Tuesday, April 7, 2009

Dunkin Donuts : organic five grain muffin :: romance novels : literary fiction


This is very true. I've felt a very insistent need for plotty, neatly ending, easily digestable books as these tough times have become more real to me. I imagine it is the mental equivalent of needing sweet, fatty goodness in times of stress, and releases similar waves of dopamine or seratonin or whatever it is. Most recently read, for example--and these books are all exactly what they sound like:

Mistress of the Art of Death
An Unexpected Pleasure
Clandestine
Princess Academy
The Curse of the Pharohs

Sunday, April 5, 2009

E-books Depress Me Some More

From Black Plastic Glasses, a very informative article that offers actual analysis of how much e-books cost publishers. Here's a depressing summation: "Clearly ebooks aren’t free - they are perhaps as expensive or in some cases more expensive than print - yet they do not create large, short term cash flow to cover their costs. Ebooks, if successful, will sink the trade publishing industry." As things stand how, he says, e-books must always depend on print sales to finance them and to keep publishers afloat--hardly the model anyone envisioned when looking to the future of this new medium.
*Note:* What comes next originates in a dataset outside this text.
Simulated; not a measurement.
{"formula": "SrMoSbO6", "space_group": "P-31c", "property": "band gap and magnetic moments under pressure", "method": {"name": "r²SCAN+U (U = 2.7 eV on Mo), from cells of slightly less and more volume with the shape and atoms relaxed, at 0 K", "program": "dft", "known_error": "In our tests of r²SCAN on nine mostly stiff crystals without moments, the gap's dE/d ln V was on average 1.0 eV from the measured one and its dE/dP 7 meV per GPa, though a soft crystal's error per GPa can be many times that, and those tests say nothing of a magnet's slopes."}, "notes": ["The slopes leave out spin–orbit coupling, which can change them.", "The remaining notes are on the crystal's structure and ground state.", "The gap in r²SCAN+U may be too narrow, but a U on Mo or W can also open a gap in a crystal that is really a metal.", "r²SCAN+U can choose the wrong magnetic order, or give one to a crystal that really has none.", "A U can give moments to a compound with one d electron that really has none, as it does the metal SrVO₃, and VO₂, whose ions really pair."], "caution": "Some of these results are doubtful; see the notes after them.", "structure": {"cell": {"a": 5.324, "c": 10.585}, "sites": [["Sr", "2b", 0, 0, 0], ["Mo", "2c", "1/3", "2/3", 0.25], ["Sb", "2d", "2/3", "1/3", 0.25], ["O", "12i", 0.0013, 0.3878, 0.1464]], "relaxed_in": "r²SCAN+U (U = 2.7 eV on Mo)", "starting_structure": "a calculated one from the Alexandria database"}, "values": {"gap_slope_with_pressure_meV_per_GPa": -1.2, "gap_slope_with_log_volume_eV": 0.1, "least_direct_gap_slope_with_log_volume_eV": 0.06, "log_moment_slope_with_log_volume": 0.13, "hydrostatic_bulk_modulus_GPa": 83.2}, "ground_state": {"method": "r²SCAN+U", "program": "dft", "energy_above_hull_meV_per_atom": 89, "band_gap_eV": 1.57, "band_gap_with_spin_orbit_eV": 1.56, "magnetic_order": "antiferromagnetic"}, "notes_on_the_results": {"notes": ["With 2% less and more volume (steps of 0.02 in ln V), and the shape and atoms relaxed, in the same magnetic order, the pressure changes by +1.74 and −1.59 GPa, which is a bulk modulus of 83.2 GPa. Each 1% of volume changes a by 0.13% and c by 0.73%.", "The r²SCAN+U gap changes by −1 meV when squeezed and by +3 meV when stretched, so dE/d ln V is 0.10 eV and dE/dP is −1.2 meV per GPa. The two sides differ, so that slope is rough.", "The least direct gap changes by 0 meV when squeezed and by +2 meV when stretched, so its dE/d ln V is 0.06 eV and its dE/dP is −0.7 meV per GPa. The two sides differ, so that slope is rough.", "The integral of the spin density's size, which is 0.12 μB per atom, changes by −0.25% when squeezed and by +0.26% when stretched, so d ln m/d ln V is 0.13.", "A slope of under 1 eV in the volume is within the method's error, so even its sign is unsure."]}, "run_times": {"this_property": ["r²SCAN+U relaxation in a fixed cell, 7 runs (36 atoms, 72 k-points, spin-polarised): from 44 s (2 steps) to 1.8 min (7 steps) on 16 vCPUs (AMD EPYC), summing to 9.2 min.", "r²SCAN+U single point with band energies, 3 runs (36 atoms, 72 k-points, spin-polarised): from 41 s (bands at 18 k-points) to 94 s (bands at 64 k-points) on 16 vCPUs (AMD EPYC), summing to 3.1 min.", "Together these used 3.3 vCPU-hours."]}}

Not only are they not our saviors, but they're positive leeches on the system, it seems. The author promises follow up pieces on how to escape this unfortunate situation.

Friday, April 3, 2009

Yep

People just aren't going to stand for e-book prices that approximate actual book prices. I'm surprised they stand for those that are only slightly lower. The first commentator on this article makes a good point: it is probably true that our intuitive sense of the relative cost of making an e-book, and therefore the justified price of one, is mistaken. I don't think it's very likely, though, that anyone is ever going to win consumers over with logic. People aren't going to start paying for online newspapers that they've never had to pay for before, and they're not going to stomach paying as much for an ephemeral digital file as they would for a physical book. Whether it is an instinctive sense of value, or simply that we have gotten used to paying nothing or very little for internet-gleaned entertainment, I don't see this attitude shifting any time soon or ever. Where does this leave publishers? Maybe it will drive technological advancements that will lower the cost of publishing and distributing an electronic book. Maybe they will just be stuck with low low profit margins. As someone who cares about the industry, I feel for them: the promise of this shiny new technology is marred by the fact that it won't lead to the more substantial profits that publishers and their authors need and deserve. As a reader though, I am unwilling to factor this sympathy in when calculating what price I will pay. Perhaps e-books will eventually become so easy to get and read that more people will read, period, and that increased volume will make up in some way for the low profit margins. I don't see why not. Any maybe eventually publishers will be able to save money by not printing and distributing/storing as many physical books. They're hardly going to abandon e-book technology, in any case, and I'm sure eventually readers and publishers will reach a sort of leveling off point on prices where neither feels utterly screwed by the system.